I grew up on the Gulf Coast, in Houston; hurricane tracking is in my blood. Every summer, my dad picked up a Gulf tracking map at the grocery store at the start of the season. When a storm spun up, he’d religiously watch the evening news on KPRC, both at 6:00 and 10:00, and carefully record the latitude and longitude, read out by weatherman Doug Johnson, of any Gulf storms. Dad then sat at his desk (now upstairs in my study) and carefully recorded the new coordinates on a map. The National Hurricane Center website maps all hurricane tracks for the past several years at the click of a mouse. I remember tracks meticulously penciled in, tacked to Daddy’s office closet door. (And yes, he’d save them over the years so he had a history. It will not surprise you to learn that Daddy was a scientist…a geophysicist.)
In all the years I lived in Houston (1968-1979), a hurricane never landed. We did, however, experience some depressions and storms. One year, a tropical storm landed on the night of our annual cherished tradition, an excursion to a game between the Astros and the Cincinnati Reds. Now, mind you, these were the classic Reds….Johnny Bench, Joe Morgan, Pete Rose (when he was “Charlie Hustle” instead of “Wagered on the Game”). I hovered at the front door, watching the rain come down in sheets and worrying what Daddy would say about heading out to the game when he got home. When he arrived and declared the trip off, I just burst into tears, completely involuntarily. Really. I wasn’t (and still am not) given to fits of sobbing, but I just couldn’t help it. Bless his heart, most dads are mostly helpless in the face of such fits, and off to the game we went.

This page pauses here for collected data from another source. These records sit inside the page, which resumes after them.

Relaxed structures from a DFT study of gaseous ScCl3(AsH3); name: (arsine)trichloroscandium

They can include metastable forms and fragments. An ion may have rearranged or come apart. Learned potentials proposed many of the starting structures.

The neutral form of ScCl3(AsH3) (1 As, 3 Cl, 3 H and 1 Sc atoms, singlet), relaxed in ωB97X-D3(BJ):
8
pbc="F F F"
Sc -0.84 -1.263 -0.412
Cl 0.833 -2.201 -1.661
Cl -2.487 -0.07 -1.461
Cl -1.151 -1.957 1.748
As 0.624 0.942 0.304
H 1.143 1.845 -0.773
H 1.895 0.733 1.069
H -0.015 1.971 1.187

The cation of ScCl3(AsH3) (1 As, 3 Cl, 3 H and 1 Sc atoms, charge +1, doublet), relaxed in ωB97X-D3(BJ):
8
pbc="F F F"
Sc -1.02 -1.435 -0.875
Cl 1.134 -1.435 -1.6
Cl -1.947 0.584 -1.347
Cl -1.021 -1.721 1.38
As 0.503 0.705 0.43
H 1.052 1.665 -0.572
H 1.653 0.158 1.208
H -0.354 1.479 1.376

The anion of ScCl3(AsH3) (1 As, 3 Cl, 3 H and 1 Sc atoms, charge -1, doublet), relaxed in ωB97X-D3(BJ):
8
pbc="F F F"
Sc -1.043 -1.027 -0.556
Cl 0.91 -1.565 -1.912
Cl -3.123 -1.183 -1.753
Cl -1.277 -1.362 1.847
As 0.731 0.902 0.378
H 1.481 1.855 -0.528
H 1.967 0.43 1.122
H 0.355 1.951 1.401

The neutral form of ScCl2(AsH3) (1 As, 2 Cl, 3 H and 1 Sc atoms, doublet), relaxed in ωB97X-D3(BJ):
7
pbc="F F F"
Sc 1.091 0.706 -1.161
Cl -0.354 1.544 -2.821
Cl 3.161 0.295 -0.116
As -0.615 -0.424 0.643
H -0.879 -1.906 0.709
H -2.052 0.016 0.635
H -0.352 -0.23 2.111

The cation of ScCl2(AsH3) (1 As, 2 Cl, 3 H and 1 Sc atoms, charge +1, singlet), relaxed in ωB97X-D3(BJ):
7
pbc="F F F"
Sc 0.971 0.189 -1.494
Cl 0.085 2.168 -1.922
Cl 2.888 0.024 -0.407
As -0.703 -0.519 0.551
H -0.539 -1.837 1.236
H -2.182 -0.46 0.347
H -0.519 0.435 1.688

The anion of ScCl2(AsH3) (1 As, 2 Cl, 3 H and 1 Sc atoms, charge -1, triplet), relaxed in ωB97X-D3(BJ):
7
pbc="F F F"
Sc 1.304 1.05 -0.802
Cl 0.555 0.456 -3.018
Cl 3.078 0.05 0.492
As -0.761 -0.181 0.519
H -1.142 -1.677 0.597
H -2.166 0.27 0.201
H -0.868 0.031 2.01

They can include metastable forms and reference structures, such as a clean host or a free molecule. Learned potentials proposed many of the starting structures, and made any amorphous part.

A slab (C30H30Rh54Si48), relaxed in rev-vdW-DF2 with the first 48 atoms held:
162
Lattice="13.2151 0 0 -5.5688 11.9845 0 0 0 27.5" pbc="T T F"
Si 12.645 1.027 6
Si 5.431 1.414 6
Si 7.949 4.023 6
Si 0.735 4.41 6
Si 3.253 7.019 6
Si 9.255 7.406 6
Si -1.443 10.016 6
Si 4.559 10.403 6
Rh 10.353 0.718 6.726
Rh 1.421 2.201 6.726
Rh 5.657 3.714 6.726
Rh 9.94 5.197 6.726
Rh 0.961 6.71 6.726
Rh 5.244 8.194 6.726
Rh -3.735 9.707 6.726
Rh 0.548 11.19 6.726
Rh 3.475 0.243 6.992
Rh 7.711 1.756 6.992
Rh -1.221 3.239 6.992
Rh 3.015 4.752 6.992
Rh 7.298 6.235 6.992
Rh -1.681 7.748 6.992
Rh 2.602 9.231 6.992
Rh 6.838 10.744 6.992
Si 3.701 2.543 7.718
Si 9.702 2.93 7.718
Si -0.995 5.539 7.718
Si 5.006 5.926 7.718
Si 7.524 8.535 7.718
Si 0.31 8.922 7.718
Si 2.828 11.531 7.718
Si -4.386 11.918 7.718
Si 0.161 2.173 8.795
Si 6.162 2.559 8.795
Si 8.68 5.169 8.795
Si 1.466 5.556 8.795
Si 3.984 8.165 8.795
Si -3.23 8.552 8.795
Si -0.712 11.161 8.795
Si 5.289 11.548 8.795
Rh 6.848 0.35 9.521
Rh 11.084 1.863 9.521
Rh 2.152 3.346 9.521
Rh 6.388 4.859 9.521
Rh -2.544 6.343 9.521
Rh 1.692 7.856 9.521
Rh 5.975 9.339 9.521
Rh -3.004 10.852 9.521
Rh 3.749 5.926 9.743
Rh 8.055 7.379 9.74
Rh -0.951 8.933 9.727
Rh 3.355 10.383 9.736
Rh 7.566 11.918 9.714
Rh 4.228 1.394 9.766
Rh 8.446 2.941 9.777
Rh -0.472 4.379 9.764
Si -0.274 6.707 10.42
Si 8.254 9.697 10.419
Si 9.114 0.722 10.482
Si 1.957 1.05 10.491
Si 4.454 3.7 10.475
Si 10.467 4.079 10.522
Si 5.751 7.079 10.467
Si 1.069 10.064 10.458
Si 5.574 0.453 11.625
Si 11.642 0.775 11.644
Si 0.87 3.396 11.643
Si 2.258 6.722 11.64
Si -2.457 9.741 11.62
Si 6.936 3.772 11.706
Si 9.41 6.339 11.672

Relaxed structures: R-3m SrZrN2(10-14) on P42/mnm TiO2(100)

3 cells of SrZrN2(10-14) on 5 of TiO2(100), with [3-2-1-1] along [012]; the film is strained by −0.7% and −4.5% in the plane and +1.5% along its normal. The learned potential PET-MAD placed the film on the substrate, for up to three pairs of terminations. DFT then relaxed up to 6 Å on each side of the interface, with the rest of the substrate held and the rest of the film rigid, and the same atoms of each slab alone.

The interface (60 N, 80 O, 30 Sr, 40 Ti and 30 Zr atoms), relaxed in r2SCAN+rVV10:
240
Lattice="-5.9148 4.5875 0 -2.9574 -9.175 0 0 0 57.6" pbc="T T F"
O -2.959 -7.46 7.24
O -5.917 -2.873 7.24
O -2.959 -2.873 7.24
O -5.917 1.715 7.24
O -2.959 1.715 7.24
Ti -4.44 -6.964 8.215
Ti -7.397 -2.377 8.215
Ti -4.44 -2.376 8.215
Ti -1.482 -2.377 8.215
Ti -4.44 2.211 8.215
O -5.912 -5.762 8.996
O -2.955 -5.762 8.996
O -5.912 -1.175 8.996
O -2.955 -1.175 8.996
O -5.912 3.413 8.996
O -7.393 -3.583 9.583
O -4.435 -3.583 9.583
O -1.478 -3.583 9.583
O -4.435 1.005 9.583
O -1.478 1.005 9.583
Ti -5.925 -4.62 10.456
Ti -2.967 -4.62 10.456
Ti -5.925 -0.033 10.456
Ti -2.967 -0.033 10.456
Ti -5.925 4.555 10.456
O -7.394 -5.435 11.351
O -4.437 -5.435 11.351
O -7.394 -0.848 11.351
O -4.437 -0.848 11.351
O -1.479 -0.848 11.351
O -2.957 -7.725 11.865
O -5.914 -3.138 11.865
O -2.957 -3.138 11.865
O -5.914 1.45 11.865
O -2.957 1.45 11.865
Ti -4.436 -6.881 12.77
Ti -7.394 -2.294 12.77
Ti -4.436 -2.294 12.77
Ti -1.479 -2.294 12.77
Ti -4.436 2.294 12.77
O -5.915 -5.983 13.668
O -2.957 -5.983 13.668
O -5.915 -1.396 13.668
O -2.957 -1.396 13.668
O -5.915 3.192 13.668
O -7.393 -3.69 14.165
O -4.436 -3.689 14.165
O -1.479 -3.689 14.165
O -4.436 0.898 14.165
O -1.479 0.898 14.165
Ti -5.915 -4.588 15.063
Ti -2.957 -4.588 15.063
Ti -5.915 0 15.063
Ti -2.957 0 15.063
Ti 0 0 15.063
O -7.393 -5.485 15.961
O -4.436 -5.485 15.961
O -7.393 -0.898 15.961
O -4.436 -0.898 15.961
O -1.479 -0.898 15.961
O -2.957 -7.779 16.459
O -5.915 -3.192 16.459
O -2.957 -3.192 16.459
O -5.915 1.396 16.459
O -2.957 1.396 16.459
Ti -4.436 -6.881 17.357
Ti -7.394 -2.294 17.357
Ti -4.436 -2.294 17.357
Ti -1.479 -2.294 17.357
Ti -4.436 2.294 17.357
O -5.915 -5.983 18.255
O -2.957 -5.983 18.255
O -5.915 -1.396 18.255
O -2.957 -1.396 18.255
O -5.915 3.192 18.255
O -7.393 -3.69 18.753
O -4.436 -3.689 18.753
O -1.479 -3.689 18.753
O -4.436 0.898 18.753
O -1.479 0.898 18.753
Ti -5.915 -4.588 19.651
Ti -2.957 -4.588 19.651
Ti -5.915 0 19.651
Ti -2.957 0 19.651
Ti 0 0 19.651
O -4.435 -5.462 20.598
O -7.39 -5.45 20.555
O -7.397 -0.882 20.582
O -4.442 -0.872 20.573
O -1.481 -0.864 20.57
O -5.925 1.455 21.04
O -2.973 -7.79 21.131
O -5.934 -3.191 21.096
O -2.955 -3.179 21.081
O -2.919 1.429 21.081
Ti -4.448 -2.323 21.919
Ti -1.462 -2.282 21.891
Ti -4.422 2.323 21.927
Ti -4.441 -6.875 21.967
Ti -7.412 -2.343 21.992
O -2.983 -1.312 22.817
O -5.918 -5.877 22.923
O -2.948 -5.884 22.887
O -5.91 -1.324 22.877
O -5.899 3.307 22.897
O -4.444 1.032 23.251
O -1.463 -3.462 23.408
O -7.404 -3.527 23.513
O -4.444 -3.482 23.454
O -1.489 1.089 23.575
Ti -2.949 -0.077 24.118
Ti -5.926 0.019 24.08
Ti -2.948 -4.589 24.154
Ti -5.921 -4.63 24.252
Ti -5.952 4.438 24.327
O -4.365 -5.144 25.246
O -1.581 -0.806 25.156
O -7.375 -0.517 25.221
O -7.361 -5.208 25.345
O -4.47 -0.172 25.288
Sr -2.996 -6.271 27.187
Sr -3.053 1.309 27.298
Sr -5.958 -0.258 27.398
N -6.58 -2.81 27.705
N -0.652 0.349 27.687
Zr -7.429 -4.8 27.859
Zr -1.539 -1.748 27.945
N -3.631 -1.269 27.856
N -2.34 -3.854 28.046
Zr -4.459 -3.289 27.996
N -5.315 2.225 28.028
N -5.29 -5.442 28.071
N -7.423 -4.869 30.052
N -4.47 -3.335 30.084
N -1.49 -1.783 30.06
Sr -3.819 -8.422 30.16
Zr -5.284 -5.49 30.222
Sr -6.803 -2.343 30.189
Zr -5.261 2.183 30.21
Zr -2.299 -3.965 30.253
Sr -3.821 -0.801 30.258
N -3.149 -5.972 30.514
N -6.123 0.123 30.489
N -3.161 1.655 30.494
N -5.283 -5.453 32.548
N -2.326 -3.924 32.548
N -5.283 2.193 32.548
Zr -3.153 -6.021 32.731
Sr -7.586 -4.49 32.732
Sr -4.629 -2.961 32.732
Sr -1.671 -1.431 32.732
Zr -6.111 0.096 32.731
Zr -3.153 1.625 32.731
N -3.971 -8.113 32.92
N -6.928 -1.996 32.92
N -3.971 -0.467 32.92
N -3.134 -6.075 35.022
N -6.091 0.041 35.022
N -3.134 1.57 35.022
Zr -3.961 -8.173 35.206
Sr -5.437 -5.112 35.206
Sr -2.479 -3.583 35.206
Zr -6.919 -2.056 35.206
Zr -3.961 -0.527 35.206
Sr -5.437 2.534 35.206
N -7.737 -4.148 35.395
N -4.779 -2.619 35.395
N -1.822 -1.089 35.395
N -3.942 -8.227 37.496
N -6.899 -2.11 37.496
N -3.942 -0.581 37.496
Sr -3.287 -5.735 37.68
Zr -7.727 -4.208 37.68
Zr -4.769 -2.679 37.68
Zr -1.812 -1.149 37.68
Sr -6.245 0.382 37.68
Sr -3.287 1.911 37.68
N -5.587 -4.77 37.869
N -2.63 -3.241 37.869
N -5.587 2.875 37.869
N -7.708 -4.262 39.971
N -4.75 -2.733 39.971
N -1.793 -1.204 39.971
Sr -4.095 -7.886 40.155
Zr -5.577 -4.83 40.154
Zr -2.62 -3.301 40.154
Sr -7.053 -1.77 40.155
Sr -4.095 -0.241 40.155
Zr -5.577 2.815 40.154
N -3.438 -5.393 40.343
N -6.395 0.724 40.343
N -3.438 2.253 40.343
N -5.558 -4.885 42.445
N -2.601 -3.356 42.445
N -5.558 2.761 42.445
Zr -3.428 -5.453 42.629
Sr -7.861 -3.921 42.629
Sr -4.903 -2.392 42.629
Sr -1.946 -0.863 42.629
Zr -6.385 0.664 42.629
Zr -3.428 2.193 42.629
N -4.246 -7.545 42.817
N -7.203 -1.428 42.817
N -4.246 0.101 42.817
N -3.409 -5.507 44.919
N -6.366 0.609 44.919
N -3.409 2.139 44.919
Zr -4.236 -7.605 45.103
Sr -5.711 -4.544 45.103
Sr -2.754 -3.015 45.103
Zr -7.193 -1.488 45.103
Zr -4.236 0.041 45.103
Sr -5.711 3.102 45.103
N -8.011 -3.58 45.292
N -5.054 -2.051 45.292
N -2.096 -0.521 45.292
N -4.223 -7.639 47.373
N -7.18 -1.523 47.373
N -4.223 0.007 47.373
Sr -3.558 -5.17 47.564
Zr -8.03 -3.549 47.585
Zr -5.073 -2.02 47.585
Zr -2.115 -0.491 47.585
Sr -6.515 0.947 47.564
Sr -3.558 2.476 47.564
N -5.873 -4.189 47.744
N -2.916 -2.66 47.744
N -5.873 3.457 47.744
Zr -5.845 -4.27 49.826
N -7.982 -3.648 49.807
Zr -2.887 -2.741 49.826
N -5.024 -2.119 49.807
N -2.067 -0.59 49.807
Zr -5.845 3.376 49.826
N -6.667 -6.295 50.06
N -3.71 -4.766 50.06
N -6.667 1.35 50.06
Sr -4.353 -7.311 50.36
Sr -7.31 -1.195 50.36
Sr -4.353 0.335 50.36

The strained slab of R-3m SrZrN2(10-14) alone (60 N, 30 Sr and 30 Zr atoms), relaxed in r2SCAN+rVV10:
120
Lattice="-5.9148 4.5875 0 -2.9574 -9.175 0 0 0 36" pbc="T T F"
Sr -3.04 -6.307 6.556
Sr -5.998 -0.19 6.553
Sr -3.04 1.339 6.554
N -6.637 -2.741 6.845
N -3.68 -1.212 6.844
N -0.723 0.317 6.845
N -5.327 -5.391 7.101
Zr -7.465 -4.767 7.082
N -2.369 -3.863 7.102
Zr -4.508 -3.237 7.082
Zr -1.55 -1.708 7.082
N -5.326 2.254 7.101
N -7.434 -4.841 9.162
N -4.477 -3.312 9.162
N -1.52 -1.782 9.163
Sr -3.84 -8.441 9.339
Zr -5.284 -5.483 9.324
Zr -2.327 -3.954 9.324
Sr -6.797 -2.324 9.339
Sr -3.84 -0.795 9.339
Zr -5.284 2.162 9.324
N -3.172 -5.975 9.535
N -6.13 0.142 9.536
N -3.173 1.671 9.535
N -5.295 -5.451 11.63
N -2.337 -3.922 11.63
N -5.295 2.195 11.63
Zr -3.165 -6.019 11.813
Sr -7.598 -4.488 11.814
Sr -4.64 -2.958 11.814
Sr -1.683 -1.429 11.814
Zr -6.122 0.097 11.813
Zr -3.165 1.627 11.813
N -3.982 -8.111 12.002
N -6.94 -1.994 12.002
N -3.982 -0.465 12.002
N -3.146 -6.073 14.104
N -6.103 0.043 14.104
N -3.146 1.572 14.104
Zr -3.973 -8.171 14.288
Sr -5.448 -5.11 14.288
Sr -2.491 -3.581 14.288
Zr -6.93 -2.054 14.288
Zr -3.973 -0.525 14.288
Sr -5.448 2.536 14.288
N -7.748 -4.146 14.476
N -4.79 -2.617 14.476
N -1.833 -1.087 14.476
N -3.954 -8.225 16.578
N -6.911 -2.108 16.578
N -3.954 -0.579 16.578
Sr -3.299 -5.733 16.762
Zr -7.738 -4.206 16.762
Zr -4.781 -2.677 16.762
Zr -1.823 -1.148 16.762
Sr -6.256 0.384 16.762
Sr -3.299 1.913 16.762
N -5.598 -4.768 16.951
N -2.641 -3.239 16.951
N -5.598 2.877 16.951
N -7.719 -4.26 19.053
N -4.761 -2.731 19.053
N -1.804 -1.202 19.053
Sr -4.107 -7.884 19.236
Zr -5.589 -4.828 19.236
Zr -2.631 -3.299 19.236
Sr -7.064 -1.768 19.236
Sr -4.107 -0.239 19.236
Zr -5.589 2.817 19.236
N -3.449 -5.391 19.425
N -6.407 0.726 19.425
N -3.449 2.255 19.425
N -5.57 -4.883 21.527
N -2.612 -3.353 21.527
N -5.57 2.763 21.527
Zr -3.439 -5.451 21.71
Sr -7.872 -3.919 21.711
Sr -4.915 -2.39 21.711
Sr -1.957 -0.861 21.711
Zr -6.397 0.666 21.71
Zr -3.439 2.195 21.71
N -4.257 -7.543 21.899
N -7.215 -1.426 21.899
N -4.257 0.103 21.899
N -3.42 -5.505 24.001
N -6.378 0.612 24.001
N -3.42 2.141 24.001
Zr -4.247 -7.603 24.185
Sr -5.723 -4.542 24.185
Sr -2.765 -3.013 24.185
Zr -7.205 -1.486 24.185
Zr -4.247 0.043 24.185
Sr -5.723 3.104 24.185
N -8.023 -3.578 24.373
N -5.065 -2.048 24.373
N -2.108 -0.519 24.373
N -4.234 -7.637 26.455
N -7.191 -1.521 26.455
N -4.234 0.009 26.455
Sr -3.569 -5.168 26.645
Sr -6.526 0.949 26.645
Sr -3.569 2.478 26.645
Zr -8.042 -3.547 26.667
Zr -5.084 -2.018 26.667
Zr -2.127 -0.489 26.667
N -5.885 -4.187 26.826
N -2.927 -2.658 26.826
N -5.885 3.459 26.826
Zr -5.856 -4.268 28.908
N -7.993 -3.646 28.889
Zr -2.898 -2.739 28.908
N -5.036 -2.117 28.889
N -2.079 -0.588 28.889
Zr -5.856 3.378 28.908
N -3.721 -4.764 29.142
N -6.678 1.352 29.142
N -3.721 2.882 29.142
Sr -4.364 -7.309 29.442
Sr -7.322 -1.193 29.442
Sr -4.364 0.337 29.442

We walked to the Astrodome from our car in the midst of this roaring storm. The umbrella lasted about five minutes before turning inside-out and collapsing; we were soaked through by the time we got in. Then we froze to death in the air conditioning. I must say…..those were the best seats we ever had at an Astros game; the place was deserted. We quickly abandoned our second tier seats and sat right along the first-base line. It was fun to listen to the players banter back and forth, something I’d never heard before from distant seats. And we also learned a peculiarity of the Astrodome…it leaked like a sieve. Probably still does.
And it’s not just father-memories. A storm was the only event that drove Mom to bake bread from scratch. To this day, the smell of baking bread reminds me of an approaching storm.